* _Selected extract_
%%

The purpose of the anonymize_log.py
script is to make access logs of the
Apache web server compliant with
GDPR while keeping them
processable by log analysis software.
A typical user will be a web server administrator in the EU, who wants to generate visitor statistics from access logs and does not want to break the law.
I am not a lawyer, and I have not even read the whole GDPR. I read some excerpts, explanations, and discussions on the web, and I wrote the script according to my best understanding of the topic. I do not provide any warranty on the script or on the information in this document (see also Section 15 of the license).
If you want to make sure that your log-processing procedures are GDPR-compliant, please consult a lawyer.
I wrote the script because I needed it, but I am not planning to further develop it. I have published it on GitHub, because I think it may be useful for more people. I am ready to watch issues and pull requests, and I will likely implement simple bug fixes and accept reasonable pull requests. However, it will probably be best if someone forks the project and continues its development independently.
Presumably, the main limitation of the present script is its support of only one log format, Apache Combined.
GDPR puts restrictions on the handling of personal data. anonymize_log.py
removes personal data from access logs and thus also lifts those restrictions
from handling of the logs.

%%

* _Assigned task_
According to the text on the anonymize_log.py script, which single log format does the script support?

* _Data below_
%%

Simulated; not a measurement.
{"formula": "Pd3AgAu3", "space_group": "P6_3/m", "property": "relaxed structure and formation energy", "method": {"name": "r²SCAN", "program": "dft", "known_error": "On alloys and other crystals with few anions or none in our tests, it missed measured formation enthalpies by 0.05 eV per atom and volumes by 1.5% on average. Its competing phases and elements may have used any of our builds. Put on one zero, their energies agreed within 0.13 meV per atom in nine of ten, but about one magnetic run in fifty ended in another state."}, "notes": ["A learned potential took the relaxation's first steps, and DFT finished it. No distortion of lower symmetry was looked for, except any that an order of spins or orbitals brings, so the crystal may be unstable against one.", "The values with spin–orbit coupling rest on a further run, with no atom moved. All the others leave it out.", "The hull is built from a list of measured and predicted phases of these elements, in the same method. Most of those were relaxed by a learned potential and then loosely by DFT, which in a few left the potential's cell as it was.", "In our tests the cohesive energies of 22 transition metals missed by 0.4 eV per atom on average, and a compound carries its elements' errors in proportion.", "The states at the Fermi level are averaged over about 0.1 eV.", "The formation energy is relative to fcc Pd (ferromagnetic in r²SCAN, unlike the real metal; the moments lower that metal by about 10 meV per Pd atom), fcc Ag and fcc Au.", "Our list of phases has no other structure of this formula, so none was compared."], "structure": {"cell": {"a": 7.497, "c": 4.708}, "sites": [["Pd", "6h", 0.4763, 0.0948, 0.25], ["Ag", "2c", "1/3", "2/3", 0.25], ["Au", "6h", 0.0441, 0.8018, 0.25]], "relaxed_in": "r²SCAN", "before_relaxation": {"source": "a calculated one from the Alexandria database", "space_group": "P6_3/m", "cell": {"a": 7.58, "c": 4.749}, "sites": [["Pd", "6h", 0.4769, 0.095, 0.25], ["Ag", "2c", "1/3", "2/3", 0.25], ["Au", "6h", 0.0444, 0.8023, 0.25]]}}, "values": {"formation_energy_eV_per_atom": -0.08, "energy_above_hull_meV_per_atom": 37, "cohesive_energy_eV_per_atom": 3.71, "band_gap_eV": 0.0, "states_at_fermi_level_per_eV_per_atom": 0.35, "unenhanced_sommerfeld_coefficient_mJ_per_K2_per_mol_of_atoms": 0.83, "density_g_per_cm3": 14.75, "volume_Å3_per_atom": 16.37, "magnetic_order": "none", "formation_energy_with_spin_orbit_eV_per_atom": -0.086, "band_gap_with_spin_orbit_eV": 0.0, "states_at_fermi_level_with_spin_orbit_per_eV_per_atom": 0.37, "dimensions_of_bonding": 3, "is_polar": false, "nearest_neighbours_Å": {"Pd–Au": 2.78, "Ag–Au": 2.82}, "neighbours": {"Pd": "5 Au at 2.78 to 2.86 Å, 3 Ag (1 at 2.83 and 2 at 2.87 Å) and 4 Pd (2 at 2.84 and 2 at 2.86 Å) [anticuboctahedron]", "Ag": "3 Au at 2.82 Å and 9 Pd (3 at 2.83 and 6 at 2.87 Å) [anticuboctahedron]", "Au": "5 Pd at 2.78 to 2.86 Å, 1 Ag at 2.82 Å and 6 Au (4 at 2.89 and 2 at 2.90 Å) [anticuboctahedron]"}, "lowest_mixture_of_other_formulas": [{"formula": "Pd5Ag2Au4", "space_group": "P-1", "share_of_atoms": 0.524, "formation_energy_eV_per_atom": -0.114, "structure_is_from": "Alexandria"}, {"formula": "Pd2AgAu3", "space_group": "Fddd", "share_of_atoms": 0.286, "formation_energy_eV_per_atom": -0.126, "structure_is_from": "Alexandria"}, {"formula": "PdAu", "space_group": "I4_1/amd", "share_of_atoms": 0.191, "formation_energy_eV_per_atom": -0.111, "structure_is_from": "our own calculations"}], "energy_above_that_mixture_meV_per_atom": 37}, "notes_on_the_results": {"notes": ["No lower state came from starting with parallel spins."]}, "run_times": {"relaxation_and_ground_state": ["The learned potential PET-MAD, first guess at the structure, which DFT may not use (14 atoms): 11 s on 4 vCPUs (Intel Xeon).", "r²SCAN single point, 4 runs (14 atoms): from 16 s (45 k-points, spin-polarised) to 50 s (200 k-points, spin-polarised, light settings) on 4 vCPUs (Intel Xeon), summing to 2.2 min.", "r²SCAN single point (14 atoms, 539 k-points): 10 s on 16 vCPUs (AMD EPYC).", "r²SCAN relaxation (14 atoms, 200 k-points, 6 steps): 10 s on 16 vCPUs (Intel Xeon).", "r²SCAN single point with band energies (14 atoms, 243 k-points, bands at 128 k-points): 14 s on 16 vCPUs (AMD EPYC).", "r²SCAN single point with density of states (14 atoms, 96 k-points, 768-point k-mesh for the density of states): 29 s on 16 vCPUs (Intel Xeon).", "r²SCAN+SOC single point with density of states (14 atoms, 96 k-points, 768-point k-mesh for the density of states): 40 s on 16 vCPUs (Intel Xeon).", "Together these used 37 vCPU-minutes."]}}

%%

* _Result_
Apache Combined.